Attached to the back of his tuk-tuk was a brand new Angkor Beer advert.

“I am now sponsored by Angkor Beer. They give me big crate of 50 beers to thank me. Look! I have so much beer!”

He lifted up the seat, revealing a giant crate of beer in an ice cooler.

“Let’s celebrate!”

“At 4am?!” I laughed. “Maybe later?” 

Unfortunately, I couldn’t spend my morning drinking beer.

I had a sunrise over Angkor Wat to watch.

sunrise over angkor wat

Fast forward several hours and I was hot, sweaty and exhausted from my day of pretending I was Indiana Jones.

I fought my way through the swarms of children trying to sell me postcards and bracelets and clambered into the tuk-tuk, only to see my driver immediately leap out and come and join me on the backseat.

the bayon angkor wat

“Miss Lauren!
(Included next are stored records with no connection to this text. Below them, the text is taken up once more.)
{"compound": "hexagonal TaIrGa", "space_group": "P-6m2", "method": "r2SCAN", "CIE L*": 75, "a* value": -2, "CIE 1976 b* coordinate": -9, "C*": 9}
{"compound": "triclinic TlCoCl4", "space_group": "P-1", "method": "r2SCAN+U+rVV10 shifted to the HSE06 gap", "refractive index in the long-wavelength limit": 2.09, "electronic contribution to the dielectric constant": 4.36, "n at 589 nm": 2.36, "optical anisotropy Δn in the long-wavelength limit": 0.169, "birefringence (λ = 589 nm)": 0.392, "threshold energy for direct absorption of 1 per micrometer [eV]": 1.86}
{"compound": "Hf3AuN", "space_group": "Cmcm", "method": "r2SCAN", "average atomic basin volume of hafnium from Bader analysis [Å^3]": 14.9, "average atomic basin volume of gold from Bader analysis [Å^3]": 27.4, "average atomic basin volume of nitrogen from Bader analysis [Å^3]": 12.2}
{"compound": "rhombohedral ZnSb2Te", "space_group": "R3m", "method": "r2SCAN+rVV10", "formation energy [eV/atom]": -0.18}
{"compound": "triclinic CaMn2Si4O12", "space_group": "P1", "method": "r2SCAN+U", "nearest-neighbour Si–O distance [Å]": 1.57, "nearest-neighbour Mn–O distance [Å]": 1.90, "nearest-neighbour Ca–O distance [Å]": 2.28}
{"compound": "orthorhombic TiPd5Au6", "space_group": "Cmmm", "method": "r2SCAN", "unscreened free-carrier plasma energy ħω_p [eV]": 3.88, "lowest principal unscreened plasma frequency [eV]": 3.30, "first (lowest) plasmon energy [eV]": 22.19, "Q_LSP (−ε′/ε″) at 633 nm": 0.36, "solar absorptance of an opaque sample [%]": 33, "luminous transmittance of a 10 nm thick film [%]": 19}
{"compound": "tetragonal AgAu5Al", "space_group": "P4/mmm", "method": "r2SCAN", "small-sphere absorption in water over the 400–700 nm range [μm²/μm³]": 28, "small-sphere absorption in water over the 700–1350 nm range [μm²/μm³]": 1.7}
{"compound": "ScZrRhZn", "space_group": "F-43m", "method": "r2SCAN", "real dielectric function ε1(633 nm)": -0.74, "ε″(633 nm)": 8.7}
{"compound": "hexagonal BaCu3Zn2", "space_group": "P6/mmm", "method": "r2SCAN", "abs(CQ) for Cu [MHz]": 22.9, "highest Cu NQR frequency [MHz]": 11.4, "electric field gradient (EFG) Vzz at zinc nuclei [×10²¹ V/m²]": -3.50, "ηQ(Zn)": 0.00, "abs(CQ) for Zn [MHz]": 10.3, "highest Zn NQR frequency [MHz]": 3.10}
{"compound": "monoclinic Eu2Mg3H10", "space_group": "C2/m", "method": "r2SCAN", "density of states effective mass for electrons [m0]": 0.44, "NC (300 K) [per cm³]": 7.4e+18, "gap to the next-higher conduction band in the same spin channel [eV]": 0.63, "separation between the spin-up and spin-down conduction band minima [eV]": 0.45, "effective mass (holes) [m0]": 7.7, "hole density-of-states effective mass [m0]": 4.2}
{"compound": "C16H12Ca3N2O16", "space_group": "P-1", "method": "r2SCAN+rVV10", "effective mass of electrons [m0]": 5.90}
{"compound": "Cs2PtI4Br2", "space_group": "I4/mmm", "method": "r2SCAN + spin-orbit coupling", "r²SCAN energy gap with spin-orbit interaction [eV]": 0.46}
{"compound": "monoclinic Ti3SnO7", "space_group": "P2_1/m", "method": "r2SCAN", "electric field gradient (EFG) Vzz at tin nuclei [×10²¹ V/m²]": -21.7, "ηQ(Sn)": 0.31}
{"compound": "trigonal Ba2Mn2AlF11", "space_group": "P3_2", "method": "r2SCAN+U", "separation of the two highest valence bands in the VBM spin channel [eV]": 0.00, "absolute energy difference between the majority- and minority-spin VBMs [eV]": 0.26}
{"compound": "cubic CuGaAl", "space_group": "F-43m", "method": "r2SCAN", "copper 3d occupation number per atom": 9.7, "copper 3d band centre (filled states only, Fermi level at zero) [eV]": -4.24, "gallium 4s occupation number per atom": 1.1, "gallium 4s band centre (filled states only, Fermi level at zero) [eV]": -6.71, "gallium 4p occupation number per atom": 2.4, "gallium 4p band centre (filled states only, Fermi level at zero) [eV]": -3.53}
{"compound": "orthorhombic Th2AmAs3", "space_group": "Immm", "method": "r2SCAN+rVV10", "density of states at the Fermi level [per eV per atom]": 0.39}
{"compound": "orthorhombic PtAgAu4", "space_group": "Cmmm", "method": "r2SCAN", "reflectivity at 450 nm [%]": 54, "reflectivity at 550 nm [%]": 59, "reflectivity at 633 nm [%]": 63, "reflectivity at 650 nm [%]": 64}
{"compound": "monoclinic NiAu2GeO4", "space_group": "P2/m", "method": "r2SCAN+U", "46 component of the elastic stiffness tensor in Voigt notation [GPa]": 3.1}
{"compound": "monoclinic Th2Ni2Te", "space_group": "C2/m", "method": "r2SCAN", "resistivity–mean free path product along the worst axis [×10⁻¹⁶ Ω m²]": 79.5}
{"compound": "Mg3Ta2O8", "space_group": "C2/c", "method": "r2SCAN", "energy separation between the two highest valence bands [eV]": 0.00}
{"compound": "orthorhombic CrCoAs2", "space_group": "Pmn2_1", "method": "r2SCAN", "abs(CQ) for Co [MHz]": 19.3, "highest Co NQR frequency [MHz]": 3.85}
{"compound": "monoclinic Cr2ZrTe4", "space_group": "C2/m", "method": "r2SCAN+rVV10", "chromium site moment [μ_B]": 3.52, "zirconium site moment [μ_B]": 0.43}
{"compound": "trigonal Sr3Mn2GaO9", "space_group": "P-3m1", "method": "r2SCAN+U", "unscreened free-carrier plasma energy ħω_p [eV]": 1.85, "lowest principal unscreened plasma frequency [eV]": 1.78, "first (lowest) plasmon energy [eV]": 0.92, "above-plasmon transparency window width [eV]": 0.95, "solar absorptance of an opaque sample [%]": 78, "luminous transmittance of a 10 nm thick film [%]": 68}
{"compound": "La2Sc2Ge2H", "space_group": "I4/mmm", "method": "r2SCAN", "plasma frequency [eV]": 2.17, "rms Fermi velocity ⟨v_F²⟩^(1/2) [×10⁵ m/s]": 2.87, "ρ0 × λ [×10⁻¹⁶ Ω m²]": 32.1, "smallest principal plasma frequency [eV]": 1.47, "maximum plasma frequency [eV]": 2.45, "resistivity–mean free path product along the best axis [×10⁻¹⁶ Ω m²]": 25.8}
Computed values

Calculations on tetragonal GaBa3O4F (I4/mcm, No. 140) with r2SCAN (remark: without LO-TO splitting) yield a highest phonon wavenumber at q = 0 (without LO–TO splitting) of 633 cm^-1.
Calculations on rhombohedral Ga4CdAs4Se (R3m, No. 160) with HSE06 with spin–orbit coupling yield an intrinsic conductivity normalised by the relaxation time τ at 600 K of 0.00010 ×10¹⁸ per Ω m s and an intrinsic conductivity normalised by the relaxation time τ at 900 K of 0.0058 ×10¹⁸ per Ω m s.
Calculations on valence-band holes in CdI2-type SnSe2 with HSE06 with spin–orbit coupling yield a thermoelectric power at 600 K and a carrier density of 1e+18 cm⁻³ of 715 uV/K, a thermoelectric power at 600 K and a carrier density of 1e+19 cm⁻³ of 517 uV/K, a thermoelectric power at 600 K and a carrier density of 1e+20 cm⁻³ of 321 uV/K and a thermoelectric power at 600 K and a carrier density of 1e+21 cm⁻³ of 140 uV/K.
With r²SCAN with spin–orbit coupling, we obtain for PtGe2Te2Se2 (C2/m) (remark: The undoped crystal's own electrons and holes change the coefficient by 10 μV/K or more up to 10¹⁸ per cm³ at 300 K, up to 10¹⁹ at 600 K and up to 10²⁰ at 900 K, and the second set's often at heavier doping and lower temperature too. Those values, of which some even have their sign reversed, hang on the gap, and on giving electrons and holes the same relaxation time. r2SCAN usually makes a gap too narrow. HSE06 gives these bands a gap of 0.40 eV) a Seebeck coefficient S (undoped, DOS scattering, 300 K) of -216 uV/K, a Seebeck coefficient S (undoped, DOS scattering, 600 K) of -116 uV/K and a Seebeck coefficient S (undoped, DOS scattering, 900 K) of -71 uV/K.
With r²SCAN+rVV10 and r²SCAN, we obtain for monoclinic Ga2InTe3 (C2/m, No. 12) a Fröhlich coupling constant α for electrons of 0.311, an electron polaron stabilization energy of 6.5 meV, a polaronic electron mass of 0.28 m0 and an average ħω_LO of 21 meV.
Calculations on hexagonal NiCsI3 (P6_3/mmc, No. 194) with r²SCAN+U+rVV10 and HSE06 yield a high-frequency dielectric constant of 4.17, an ionic permittivity of 3.74, an index of refraction of 2.04, a birefringence of 0.101, a normal-incidence reflectivity from ε∞ of 0.117 and an αe of 22.7 Å³ per formula unit.
Calculations on Ag3PO4 (Pmn21) with r2SCAN (remark: without LO-TO splitting) yield a highest phonon wavenumber at q = 0 (without LO–TO splitting) of 1002 cm^-1.
With r²SCAN with spin–orbit coupling, we obtain for BaPtO2 (Cmcm) (remark: The undoped crystal's own electrons and holes change the coefficient by 10 μV/K or more up to 10¹⁸ per cm³ at 900 K, and the second set's often at heavier doping and lower temperature too. Those values hang on the gap, and on giving electrons and holes the same relaxation time. r2SCAN usually makes a gap too narrow. HSE06 gives these bands a gap of 1.85 eV) a Seebeck coefficient α at 600 K without doping of -135 uV/K and a Seebeck coefficient α at 900 K without doping of -70 uV/K.
Calculations on orthorhombic Fe2SrOS2 (Pmmn, No. 59) (for T = 300 K) with r2SCAN yield a median free path ℓ of the phonons that carry heat of 34 nm, a median group velocity of heat-carrying phonons of 2.5 km/s and a median relaxation time τ of the heat carriers of 11 ps.
Calculations on monoclinic MnAg4Ge2S7 (Cc, No. 9) with r2SCAN yield a constant-volume specific heat capacity at 298 K of 0.374 J/g·K.
Calculations on valence-band holes in orthorhombic CaSrBa2Sb2O (Immm, No. 71) with r²SCAN with spin–orbit coupling (remark: The undoped crystal's own electrons and holes change the coefficient by 10 μV/K or more up to 10¹⁹ per cm³ at 900 K, and the second set's often at heavier doping and lower temperature too. Those values hang on the gap, and on giving electrons and holes the same relaxation time. r2SCAN usually makes a gap too narrow. HSE06 gives these bands a gap of 0.76 eV) yield a thermoelectric power at 300 K and a carrier density of 1e+18 cm⁻³ of 378 uV/K, a thermoelectric power at 300 K and a carrier density of 1e+19 cm⁻³ of 194 uV/K, a thermoelectric power at 300 K and a carrier density of 1e+20 cm⁻³ of 60 uV/K and a thermoelectric power at 300 K and a carrier density of 1e+21 cm⁻³ of 21 uV/K.
With HSE06, we obtain for tetragonal Ag2La2O2TeS (P4mm, No. 99) a high-frequency dielectric constant of 6.46, an index of refraction of 2.54, a birefringence of 0.081, a normal-incidence reflectivity from ε∞ of 0.189 and an αe of 25.4 Å³ per formula unit.
With r²SCAN+U, we obtain for NiSeO4 (Cmcm) a largest phonon frequency in the Brillouin zone of 950 cm^-1, a frequency of the highest longitudinal optical (LO) mode at the Γ point of 950 cm^-1, a ⟨ωph⟩ of 406 cm^-1, a Debye temperature from the mean phonon frequency of 779 K, a largest phonon band gap of 202 cm^-1 and a ZPE of 75.5 meV per atom.
With r2SCAN, we obtain for tetragonal AgTi2 (I4/mmm, No. 139) a ħω_p of 4.0 eV, a square root of the mean-square Fermi velocity of 0.45 ×10⁶ m/s, a ħω_ln of 16 meV, a coupling-weighted RMS phonon energy of 21 meV, a λ⟨(ħω)²⟩ of 130 meV² and a λ-weighted median phonon energy of 18 meV.
Calculations on negative charge carriers (e⁻) in tetragonal Pr2O2Te (I4/mmm, No. 139) with r²SCAN with spin–orbit coupling yield a maximum power factor per unit relaxation time (PF/τ) at 300 K of 16 ×10¹⁰ W/(m K² s), a maximum power factor per unit relaxation time (PF/τ) at 600 K of 32 ×10¹⁰ W/(m K² s) and a maximum power factor per unit relaxation time (PF/τ) at 900 K of 46 ×10¹⁰ W/(m K² s).
With r²SCAN with spin–orbit coupling, we obtain for valence-band holes in monoclinic AlTlF4 (C2/c, No. 15) a thermoelectric power at 600 K and a carrier density of 1e+18 cm⁻³ of 818 uV/K, a thermoelectric power at 600 K and a carrier density of 1e+19 cm⁻³ of 620 uV/K, a thermoelectric power at 600 K and a carrier density of 1e+20 cm⁻³ of 421 uV/K and a thermoelectric power at 600 K and a carrier density of 1e+21 cm⁻³ of 223 uV/K.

I would be honoured to have you come visit my house now to drink my beers with me. I can invite my friends too!”

Ordinarily, I would have jumped at the chance and I know I would have had an amazing time. Had I been with friends, with Dave, or even with just one other female, I would have said yes without even thinking about it, but because I was on my own…

I hesitated.

Whilst I’m sure I would have been perfectly safe and that would have had an amazing evening, I just couldn’t allow myself to go.

How could I just follow a stranger to his house and get drunk with him – knowing very little about him, and knowing that my low alcohol tolerance means that after just one beer I can barely even stand up straight? I know I tend to do really stupid things while I travel, but there is still that 2% of my brain that occasionally forces me to make sensible decisions – and I just couldn’t ignore it this time.

I felt terrible as I awkwardly made my excuses and saw his smile fade and the disappointment in his eyes. I wanted to go, but the fact is that as a woman on my own, I just didn’t feel safe putting myself in that situation.

Sometimes we  just have to listen to our intuition.

I’m a big advocate for solo travel – I truly believe it is one of the best, and most important, things anyone can do, and I think most people should try it at least once. It’s changed my outlook on life, I now feel a lot more comfortable in my own skin and I have so much more confidence – something that I probably wouldn’t have gained from travelling with someone else.

But sometimes, travelling alone can prevent you from doing something you really wanted to do.

And that’s when it sucks. 

 

Have you ever had to turn down an amazing opportunity because you were travelling alone?